Elf on the Shelf is a super cute holiday tradition; not only is it something for kids to look forward to every day leading up to Christmas, it encourages them to be on their best behavior. And what parent doesn't want that? But it can be hard for parents to keep track of and be super creative all the time, especially when the holiday season reaches its incredibly stressful peak.

Parents who started the tradition but are looking for an easy out, should follow in the footsteps of Illinois mom of three, Christy Heins, who detailed her plans for cutting her Elf on the Shelf's career short on Facebook. "I forgot to move him more times than I can even count, and I cut it close a few times trying to sneakily move him after the kids were already awake," Heins wrote in her post. "I was also never good about using the elf as a way to improve my kids' behavior so he really didn't have an effect on their behavior whatsoever."

But instead of ruining the magic for her kids and ending the tradition altogether, Heins told them that their elf, George, was retiring through a letter straight from the North Pole.

Heins explained her reasoning behind writing a letter from Santa in her Facebook post. "I crafted this letter keeping in mind that I wanted to keep the Christmas magic alive, and also keeping in mind that many of my kids' friends will be talking about their elves still hiding and doing funny things," Heins wrote.

The letter she posted to her Facebook page successfully does that, explaining why Santa would let "George Elf" bend some of the rules.
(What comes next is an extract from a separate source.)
123.0, "mean_absolute_difference_in_changes_between_members_as_percent_of_their_mean_size": 8.5}, "HSE06, relaxed against r²SCAN": {"on_each_member's_sign": {"agree": 2, "disagree": 0}, "on_each_pair's_order": {"agree": 1, "disagree": 0}, "mean_difference": -0.25, "mean_absolute_difference_as_percent_of_the_mean_size": 44.2, "mean_absolute_difference_in_changes_between_members_as_percent_of_their_mean_size": 6.8}}}, {"quantity": "the mean over sites of the barrier of the lowest hop found at charge +1 (from H on metal to a hydroxyl), in eV", "methods_and_checks": ["Plane-wave PAW DFT, in periodic amorphous cells of about 72 metal atoms that a learned potential quenched and r²SCAN relaxed. r²SCAN found the structures, and the hybrids are single points there. DD-PBE0 has 1/ε∞ of exact exchange, and HISS is a double range-separated hybrid. \"HSE06, relaxed\" is no single point, but has each structure converged again in HSE06. At each charge DFT relaxed starting structures about the site, and for a full shell that stayed there a learned potential proposed more. The lowest form at the site was taken, which needn't be the lowest in the cell. Where hops were searched, it then settled, step by step, into any lower minimum that it reaches, with its electrons kept, over less than 0.2 eV or before any hop, and values are for the settled form unless they say otherwise. Only forms with the H on metal were searched, and a hydroxyl beside trapped electrons may lie lower. Further electrons count as the defect's if a metal within 4.2 Å of the H has a good share of them, so their trap may be a new bond beside it. Some starts at −1 moved metals or an O by 1 to 3 Å to make room for one, and how fast such a form arises is unknown. A hop moves an O or H by over 1.5 Å to another site, or changes what an H is bonded to. It keeps any trapped electrons all the way, and in r²SCAN has a barrier back of at least 0.15 eV. Its barrier is r²SCAN's highest saddle over the start, with no zero-point energy or correction for images. Where it has several, another may be higher in a hybrid or with its zero-point energy, and so slower. Its end may fall further. A single hop may be undone, so these aren't the activation energies of diffusion. A hop is a site's lowest of its sort in r²SCAN, even where the defect would sooner ionise. A site has no value where none of that sort was converged, so those that have one needn't be typical. Nor has it one in a method in which the hop is shallow, with a filled level at its start or saddle over the conduction edge or within 0.3 eV of it. Two sites that lead to one form count once. The methods share their sites, so they can agree on a difference that is only the sites' scatter, and the margin is only about one standard error of a difference. Against the RPA at the same structures, 36 barriers of defects with H were on average 12% lower in r²SCAN, and 7 to 8% in HSE06 and DD-PBE0, while HISS's scattered by 12%. For 24 of bare vacancies, the root mean square difference was 5% in HSE06 and DD-PBE0, 10% in r²SCAN and 14% in HISS. Converged again in cells eight times as large, in r²SCAN at the lower cutoff, 61 barriers moved by 0.10 eV (root mean square; 12% of their mean), and most where the defect rearranges the film widely. Nine more had saddles whose filled level lay over r²SCAN's conduction edge or within 0.3 eV of it, and at least four of those ionised. Even with their electrons kept at the defect, the nine fell by 25% on average (17% in HSE06 at those structures), and two by over 75%. We found no measured barrier or rate that is known to be this defect's, so these values are unchecked. Models of films' anneals and transistors' drift that were built on like calculations have missed their tests against measurements."], "members": [{"member": "In:Ga:Zn = 1:0:5, cooled at 30 K/ps", "note": "Over 18 of 18 sites, with a standard error of about 0.06. In r²SCAN the defect would probably ionise first at 2 of them.", "r²SCAN": 1.26, "HSE06": 1.34, "DD-PBE0": 1.35, "HISS": 1.59, "HSE06, relaxed": 1.33}, {"member": "In:Ga:Zn = 0:1:5, cooled at 30 K/ps", "note": "Over 21 of 21 sites, with a standard error of about 0.05.", "r²SCAN": 1.28, "HSE06": 1.37, "DD-PBE0": 1.43, "HISS": 1.62, "HSE06, relaxed": 1.36}], "agreement": {"margin": 0.08, "all methods": {"on_each_member's_sign": {"agree": 2, "disagree": 0}, "on_each_pair's_order": {"agree": 0, "disagree": 0, "too_close_to_tell": 1}}, "HSE06 against r²SCAN": {"on_each_member's_sign": {"agree": 2, "disagree": 0}, "on_each_pair's_order": {"agree": 0, "disagree": 0, "too_close_to_tell": 1}, "mean_difference": 0.085, "mean_absolute_difference_as_percent_of_the_mean_size": 6.7, "mean_absolute_difference_in_changes_between_members_as_percent_of_their_mean_size": null}, "DD-PBE0 against r²SCAN": {"on_each_member's_sign": {"agree": 2, "disagree": 0}, "on_each_pair's_order": {"agree": 0, "disagree": 0, "too_close_to_tell": 1}, "mean_difference": 0.12, "mean_absolute_difference_as_percent_of_the_mean_size": 9.4, "mean_absolute_difference_in_changes_between_members_as_percent_of_their_mean_size": null}, "HISS against r²SCAN": {"on_each_member's_sign": {"agree": 2, "disagree": 0}, "on_each_pair's_order": {"agree": 0, "disagree": 0, "too_close_to_tell": 1}, "mean_difference": 0.335, "mean_absolute_difference_as_percent_of_the_mean_size": 26.4, "mean_absolute_difference_in_changes_between_members_as_percent_of_their_mean_size": null}, "HSE06, relaxed against r²SCAN": {"on_each_member's_sign": {"agree": 2, "disagree": 0}, "on_each_pair's_order": {"agree": 0, "disagree": 0, "too_close_to_tell": 1}, "mean_difference": 0.075, "mean_absolute_difference_as_percent_of_the_mean_size": 5.9, "mean_absolute_difference_in_changes_between_members_as_percent_of_their_mean_size": null}}}, {"quantity": "the mean over sites of log10 of the rate per second of the lowest hop found at charge +1 (from H on metal to a hydroxyl), at 400 °C", "methods_and_checks": ["Plane-wave PAW DFT, in periodic amorphous cells of about 72 metal atoms that a learned potential quenched and r²SCAN relaxed. r²SCAN found the structures, and the hybrids are single points there. DD-PBE0 has 1/ε∞ of exact exchange, and HISS is a double range-separated hybrid. \"HSE06, relaxed\" is no single point, but has each structure converged again in HSE06. At each charge DFT relaxed starting structures about the site, and for a full shell that stayed there a learned potential proposed more. The lowest form at the site was taken, which needn't be the lowest in the cell. Where hops were searched, it then settled, step by step, into any lower minimum that it reaches, with its 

0.1674], ["Ge", 0.7514, 0.5014, 0.1674], ["Si", 0.1236, 0.1264, 0.1255], ["Si", 0.3764, 0.3736, 0.1255], ["Si", 0.1236, 0.6264, 0.1255], ["Si", 0.3764, 0.8736, 0.1255], ["Si", 0.6236, 0.1264, 0.1255], ["Si", 0.8764, 0.3736, 0.1255], ["Si", 0.6236, 0.6264, 0.1255], ["Si", 0.8764, 0.8736, 0.1255], ["Si", 0.9956, 0.0005, 0.0847], ["Si", 0.2541, 0.2472, 0.0854], ["Si", 0.0003, 0.5025, 0.0841], ["Si", 0.2549, 0.7444, 0.0821], ["Si", 0.4996, 0.9974, 0.0853], ["Si", 0.7508, 0.2528, 0.0848], ["Si", 0.4997, 0.5037, 0.0829], ["Si", 0.7559, 0.7452, 0.0842], ["Ge", 0.1249, 0.3725, 0.0441], ["Si", 0.3936, 0.135, 0.045], ["Ge", 0.1176, 0.868, 0.0443], ["Si", 0.3854, 0.6261, 0.036], ["Ge", 0.6289, 0.3785, 0.0421], ["Si", 0.874, 0.131, 0.0435], ["Ge", 0.6239, 0.8675, 0.044], ["Si", 0.8913, 0.6373, 0.0417], ["Si", 0.0257, 0.229, 0.0026], ["Ge", 0.241, 0.0177, 0.0123], ["Si", 0.0257, 0.7376, 0.9946], ["Ge", 0.2792, 0.4582, 0.0], ["Si", 0.5135, 0.2555, 0.9976], ["Ge", 0.7213, 0.0247, 0.003], ["Si", 0.5049, 0.6761, 0.975], ["Ge", 0.7435, 0.5329, 0.0026], ["Ge", 0.5223, 0.7656, 0.7231], ["O", 0.7176, 0.171, 0.4477], ["O", 0.4129, 0.5172, 0.4693], ["O", 0.0202, 0.4039, 0.798], ["O", 0.0045, 0.1188, 0.7557], ["O", 0.5787, 0.0268, 0.5804], ["O", 0.5141, 0.4901, 0.6802], ["Ge", 0.4064, 0.849, 0.9047], ["O", 0.4639, 0.5888, 0.8041], ["Ge", 0.2586, 0.1788, 0.6504], ["O", 0.1268, 0.7033, 0.5863], ["O", 0.1114, 0.9443, 0.6151], ["O", 0.5107, 0.3984, 0.5359], ["O", 0.9785, 0.1275, 0.5191], ["Ge", 0.6551, 0.1772, 0.9293], ["Ge", 0.2734, 0.6877, 0.687], ["Ge", 0.5396, 0.0398, 0.8489], ["N", 0.3362, 0.6406, 0.6387], ["O", 0.4772, 0.8055, 0.9529], ["N", 0.7479, 0.5609, 0.5366], ["Ge", 0.7607, 0.5876, 0.4843], ["N", 0.6052, 0.1266, 0.9796], ["O", 0.7518, 0.5447, 0.8086], ["O", 0.2695, 0.2633, 0.4667], ["N", 0.5669, 0.748, 0.6691], ["O", 0.3758, 0.1105, 0.5494], ["La", 0.1374, 0.6372, 0.9121], ["O", 0.5627, 0.1496, 0.8867], ["Ge", 0.1739, 0.4308, 0.6801], ["O", 0.223, 0.8359, 0.6859], ["N", 0.5321, 0.9037, 0.7545], ["O", 0.9974, 0.2788, 0.9566], ["Ge", 0.2531, 0.3567, 0.9048], ["O", 0.9918, 0.7215, 0.7561], ["Ge", 0.839, 0.2217, 0.6451], ["O", 0.641, 0.6787, 0.7469], ["O", 0.6435, 0.8228, 0.5681], ["O", 0.4041, 0.3733, 0.8877], ["Ge", 0.1422, 0.0611, 0.7758], ["Ge", 0.4358, 0.5296, 0.5246], ["O", 0.2719, 0.9948, 0.7539], ["N", 0.8079, 0.1312, 0.6004], ["O", 0.2631, 0.9651, 0.9615], ["O", 0.2757, 0.45, 0.7721], ["O", 0.1244, 0.1264, 0.4241], ["N", 0.3776, 0.6846, 0.7301], ["O", 0.5136, 0.6701, 0.5274], ["N", 0.0308, 0.0379, 0.9165], ["O", 0.7203, 0.232, 0.5251], ["Ge", 0.7302, 0.963, 0.5883], ["Ge", 0.7907, 0.411, 0.909], ["O", 0.2317, 0.4583, 0.9474], ["O", 0.2949, 0.5332, 0.5524], ["O", 0.8086, 0.485, 0.9555], ["Ge", 0.659, 0.6641, 0.5669], ["O", 0.1305, 0.6391, 0.9846], ["O", 0.7176, 0.8004, 0.8149], ["O", 0.0928, 0.3527, 0.7188], ["O", 0.118, 0.9458, 0.5355], ["N", 0.9248, 0.5659, 0.4643], ["Ge", 0.9565, 0.1871, 0.9133], ["O", 0.2131, 0.6904, 0.8024], ["Ge", 0.5918, 0.2071, 0.4827], ["O", 0.3092, 0.7304, 0.8954], ["O", 0.3854, 0.0887, 0.6396], ["O", 0.6523, 0.5101, 0.4509], ["Ge", 0.903, 0.0481, 0.7218], ["O", 0.8267, 0.9184, 0.8826], ["Ge", 0.9983, 0.7163, 0.4652], ["Ge", 0.8469, 0.6169, 0.8484], ["Ge", 0.0751, 0.3394, 0.6026], ["Ge", 0.7007, 0.8312, 0.8678], ["Ge", 0.1212, 0.9428, 0.6676], ["O", 0.6686, 0.0419, 0.8153], ["N", 0.1424, 0.4706, 0.6266], ["O", 0.9849, 0.7008, 0.8397], ["Ge", 0.0742, 0.7698, 0.7987], ["O", 0.733, 0.338, 0.6498], ["O", 0.745, 0.683, 0.883], ["N", 0.7971, 0.2425, 0.9113], ["N", 0.3598, 0.8716, 0.4433], ["O", 0.0367, 0.3343, 0.5529], ["O", 0.9902, 0.9742, 0.4623], ["Ge", 0.9017, 0.8076, 0.7226], ["N", 0.9846, 0.9269, 0.6959], ["O", 0.7618, 0.9076, 0.6379], ["O", 0.6282, 0.4118, 0.7652], ["O", 0.5748, 0.3186, 0.9492], ["N", 0.8131, 0.9774, 0.539], ["O", 0.8301, 0.7071, 0.6903], ["N", 0.9765, 0.7835, 0.9481], ["Ge", 0.7282, 0.7562, 0.6519], ["Ge", 0.9634, 0.9477, 0.5153], ["Ge", 0.9156, 0.9187, 0.9283], ["O", 0.4214, 0.0701, 0.8155], ["O", 0.1949, 0.2226, 0.6034], ["O", 0.156, 0.7111, 0.4536], ["Ge", 0.4269, 0.0376, 0.762], ["O", 0.1632, 0.0927, 0.6811], ["O", 0.5301, 0.0291, 0.4684], ["Ge", 0.2027, 0.0469, 0.9198], ["O", 0.3285, 0.8489, 0.5703], ["O", 0.4767, 0.5638, 0.9434], ["N", 0.9003, 0.4786, 0.8731], ["O", 0.297, 0.3177, 0.6757], ["Ge", 0.6046, 0.5661, 0.7806], ["O", 0.986, 0.2861, 0.6434], ["O", 0.5191, 0.2664, 0.6117], ["O", 0.5505, 0.5703, 0.5975], ["O", 0.4767, 0.1565, 0.7333], ["O", 0.6482, 0.4472, 0.8858], ["O", 0.3866, 0.3349, 0.989], ["O", 0.0064, 0.2387, 0.8656], ["O", 0.23, 0.204, 0.9179], ["N", 0.5457, 0.8899, 0.8748], ["Ge", 0.4974, 0.6083, 0.6463], ["La", 0.1858, 0.1876, 0.5266], ["Ge", 0.6815, 0.92, 0.78], ["N", 0.1677, 0.4477, 0.8707], ["Ge", 0.7578, 0.3675, 0.7958], ["O", 0.1266, 0.1247, 0.9974], ["Ge", 0.3231, 0.6029, 0.7757], ["O", 0.82, 0.1554, 0.6946], ["O", 0.1727, 0.5746, 0.7041], ["O", 0.3168, 0.9791, 0.8882], ["Ge", 0.1472, 0.3518, 0.7692], ["La", 0.4751, 0.8919, 0.5269], ["O", 0.0879, 0.9289, 0.8047], ["O", 0.9182, 0.7954, 0.4245], ["Ge", 0.4624, 0.1309, 0.593], ["Ge", 0.233, 0.5879, 0.5985], ["O", 0.7181, 0.7316, 0.4613], ["Ge", 0.8396, 0.1422, 0.5453], ["La", 0.6737, 0.3799, 0.578], ["Ge", 0.0303, 0.3906, 0.8518], ["O", 0.1942, 0.21, 0.7904], ["O", 0.8631, 0.3612, 0.4277], ["O", 0.6467, 0.6609, 0.9882], ["O", 0.7593, 0.657, 0.6124], ["Ge", 0.518, 0.4352, 0.9162], ["N", 0.8091, 0.9296, 0.7462], ["O", 0.7997, 0.0033, 0.9553], ["Ge", 0.1747, 0.8538, 0.5759], ["La", 0.5453, 0.2934, 0.6857], ["O", 0.9587, 0.7827, 0.5108]]}, "definitions": "The barrier for holes is the channel's valence edge less the insulator's, and that for electrons is the insulator's conduction edge less the channel's. By our own rule, the glass's valence edge passes over one filled level for every 20 anions, which in oxides usually puts it 0.2 to 0.7 eV under the highest, and with nitrogen can put it further. Its conduction edge passes over up to as many empty levels that are spread over fewer than ten atoms.", "notes_on_the_results": {"why_null": "Most of this design's stacks have no gap, so charge can cross their interfaces and pin the line-up. The mean barriers are left null, as are those of each stack with no gap."}, "run_times": ["r²SCAN and HSE06 on the channel's crystal in our DFT code (8 atoms): 120 s on 16 vCPUs (Intel Xeon).", "melt, quench and vibrations of the glass with PET-MAD, 6 runs (111 atoms): 2,369 to 2,764 s each on 4 vCPUs (AMD EPYC).", "r²SCAN relaxation of the glass in our DFT code, 6 runs (111 atoms): 261 to 869 s each on 16 vCPUs (AMD EPYC, Intel Xeon).", "levels of the glass in our DFT code, once with HSE06 and twice with dielectric-dependent PBE0, 6 runs (111 atoms): 520 to 758 s each on 16 vCPUs (AMD EPYC, Intel Xeon).", "melt and quench of the insulator on the channel with PET-MAD, 10 runs (233 atoms): 593 to 1,568 s each on 16 vCPUs (AMD EPYC, Intel Xeon).", "r²SCAN relaxation of the stack in our DFT code, 10 runs (233 atoms): 239 to 787 s each on 16 vCPUs (AMD EPYC, Intel Xeon)."]}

The entire letter should be read in full, but this snippet does an amazing job at detailing why George Elf would go into retirement. Heins wrote, as Santa:

Some scout elves LOVE their job and want to keep flying back and forth each night. But just like people, each elf is different. George Elf wanted more than anything to be played with like a real toy. He saw the excitement and happiness in your eyes and wanted you to be able to touch him and play with him just like your other toys. He asked me if I could make this wish come true for him this Christmas and I said YES! I love making Christmas wishes come true.
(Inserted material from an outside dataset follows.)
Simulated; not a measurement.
{"formula": "SrNiRuP2", "space_group": "I-4m2", "property": "magnetic ground state among collinear orders", "method": {"name": "r²SCAN", "program": "dft", "known_error": "On metals of V to Ni other than oxides and halides in our tests, it told rightly whether a magnet has a net moment or is an antiferromagnet in 82 of 96, made strong magnets' net moments 14% too large on average, and gave moments to 13 of 22 that have no magnetic order. Its competing phases and elements may have used any of our builds. Put on one zero, their energies agreed within 0.13 meV per atom in nine of ten, but about one magnetic run in fifty ended in another state."}, "notes": ["The moments are spins alone, and a site's is that within a sphere whose radius is about 0.4 of its atom's shortest bond.", "The polarisation is averaged over about 0.1 eV.", "Moments that are too large can reverse the polarisation's sign, as they do in iron.", "In our tests r²SCAN made most magnetic metals' net moments too large, a few by over half. A weak moment can be several times too large, and even a large one may not be real."], "caution": "Some of these results are doubtful; see the notes after them.", "values": {"magnetic_order": "ferromagnetic", "kind_of_order_is_decided_in_this_method": false, "net_moment_μB_per_formula_unit": 0.53, "magnetisation_T": 0.07, "site_moments_μB": {"Ni": 0.28, "Ru": 0.19}, "spin_polarisation_at_fermi_level_percent": 32, "list_of_orders": [{"order": "parallel spins", "energy_meV_per_magnetic_atom": 0}, {"order": "spins opposed in none of the Ni–Ni pairs at 3.86 Å and all of the Ni–Ru pairs at 5.95 Å", "energy_meV_per_magnetic_atom": 0.2}, {"order": "spins opposed in all of the Ni–Ni pairs at 3.86 Å (no moment on Ru)", "energy_meV_per_magnetic_atom": 5.6}]}, "structure": {"cell": {"a": 3.858, "c": 11.897}, "sites": [["Sr", "2a", 0, 0, 0], ["Ni", "2c", 0, 0.5, 0.25], ["Ru", "2d", 0, 0.5, 0.75], ["P", "4e", 0, 0, 0.3533]], "relaxed_in": "r²SCAN", "starting_structure": "a calculated one from the Alexandria database"}, "ground_state": {"method": "r²SCAN", "program": "dft", "energy_above_hull_meV_per_atom": 44}, "notes_on_the_results": {"notes": ["By their coarse meshes of k-points, the list's energies can be several meV off.", "The magnetic order is undecided, since the lowest states are too close to rank with confidence. One of them has opposed spins and no net moment, and the values are for another. DFT often gives a metal weak moments that the real one lacks, so this one's may not be real.", "This is the lowest state found from nine collinear starts. The list's distances and energies, per Ni or Ru atom, are from rougher runs with fewer k-points, on the structure relaxed from parallel spins. With the two compared states relaxed and with the full k-points, the best other state lies 0.7 meV per Ni or Ru atom higher. The list leaves out the state without moments, which lies at +10.3."]}}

against r²SCAN+rVV10": {"on_each_member's_sign": {"agree": 3, "disagree": 0}, "on_each_pair's_order": {"agree": 2, "disagree": 1}, "mean_difference": -0.957, "mean_absolute_difference_as_percent_of_the_mean_size": 25.4, "mean_absolute_difference_in_changes_between_members_as_percent_of_their_mean_size": 68.8}, "ωB97M-V against r²SCAN+rVV10": {"on_each_member's_sign": {"agree": 3, "disagree": 0}, "on_each_pair's_order": {"agree": 3, "disagree": 0}, "mean_difference": -0.0933, "mean_absolute_difference_as_percent_of_the_mean_size": 6.9, "mean_absolute_difference_in_changes_between_members_as_percent_of_their_mean_size": 32.4}, "RPBE against r²SCAN+rVV10": {"on_each_member's_sign": {"agree": 3, "disagree": 0}, "on_each_pair's_order": {"agree": 2, "disagree": 0, "too_close_to_tell": 1}, "mean_difference": -1.86, "mean_absolute_difference_as_percent_of_the_mean_size": 49.2, "mean_absolute_difference_in_changes_between_members_as_percent_of_their_mean_size": 60.6}}}, {"quantity": "the energy of the whole removal from the bulk crystal, in eV", "methods_and_checks": ["A model of a step in thermal atomic layer etching. Materials and reagents are varied systematically, so this pair needn't be a known or workable etch. Each value is the energy of its equation's right side less the left, so a large positive one is a very unfavourable step. What isn't in square brackets is a gas. Each gas is the one written molecule, though some would condense or form dimers, as those of Al and Ga do strongly. Plane-wave PAW DFT, with no zero-point terms. Learned potentials proposed the structures, r²SCAN+rVV10 converged them, and any other method is a single point on those. RPBE has no dispersion term, so can put a state that dispersion binds, as it does a large adsorbed molecule, far too high. This sort missed our check against the temperatures at which chlorosilanes and TiCl₄ begin to etch fluoride powders, which tests only an order. Over 17 cases, the energy of an atom's whole removal from one flat face in r²SCAN+rVV10 put 28 of 38 like pairs (74%) in the measured order, where the mark was 75% and chance gives 50%. Those cases rest on seven slabs, and no other ligand or sort of surface was tested. With two or more ligands on the atom, one search alone can miss a far lower form. On matching slabs of Hf and Zr compounds, its summed uptakes agreed within about 0.2 eV for one ligand, but with more they differed by 0.6 to 1.5 eV in 10 of 38 pairs. With a deeper search on both, 10 of 64 pairs still differed by 0.5 to 3.0 eV."], "members": [{"member": "MgF₂", "note": "[Mg's share of the crystal] + 2 Hacac → Mg(acac)₂ + 2 HF.", "r²SCAN+rVV10": 2.78, "HSE06-D3(BJ)": 2.6, "rev-vdW-DF2": 2.48, "RPBE": 1.83, "ωB97M-V": 2.54}, {"member": "NiF₂", "note": "[Ni's share of the crystal] + 2 Hacac → Ni(acac)₂ + 2 HF. In r²SCAN+rVV10 another spin of Ni(acac)₂ lies within 0.3 eV, which the other methods didn't calculate and may prefer. The Ni ion's spin changes, on which methods differ much. Its own record lists a doubt.", "r²SCAN+rVV10": 1.68, "HSE06-D3(BJ)": 1.74, "rev-vdW-DF2": 0.44, "RPBE": 0.13, "ωB97M-V": 1.9}, {"member": "ZnF₂", "note": "[Zn's share of the crystal] + 2 Hacac → Zn(acac)₂ + 2 HF. Its own record lists a doubt.",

Not only is she reducing the pressure associated with positioning the elf, she is still keeping the elf and that Christmas magic alive in the house — just not in the intended way. And on top of that, she is teaching her kids about the importance of retiring early — smart lady. The comments on her Facebook post are in a general consensus that Heins' idea is pretty great. "This is amazing!" one commented. "And if it makes you feel any better, we don't elf either. It's wonderful for some families, but it wasn't a good fit for ours."

The amazing thing is that Heins' kids, according to ABC News, seem to have taken the news incredibly well. Heins told the outlet:

They think it's so special that George wants to be part of our family. He definitely got the royal treatment including his own bed and 52 bedtime stories.

The best thing about holiday traditions is that they're different and unique to every family. By retiring their elf and making him a part of their own family, Heins is just creating a new holiday tradition of her own and avoiding the stress associated with keeping up with elf on the shelf in the process. Her solution is so simple yet so special to her family.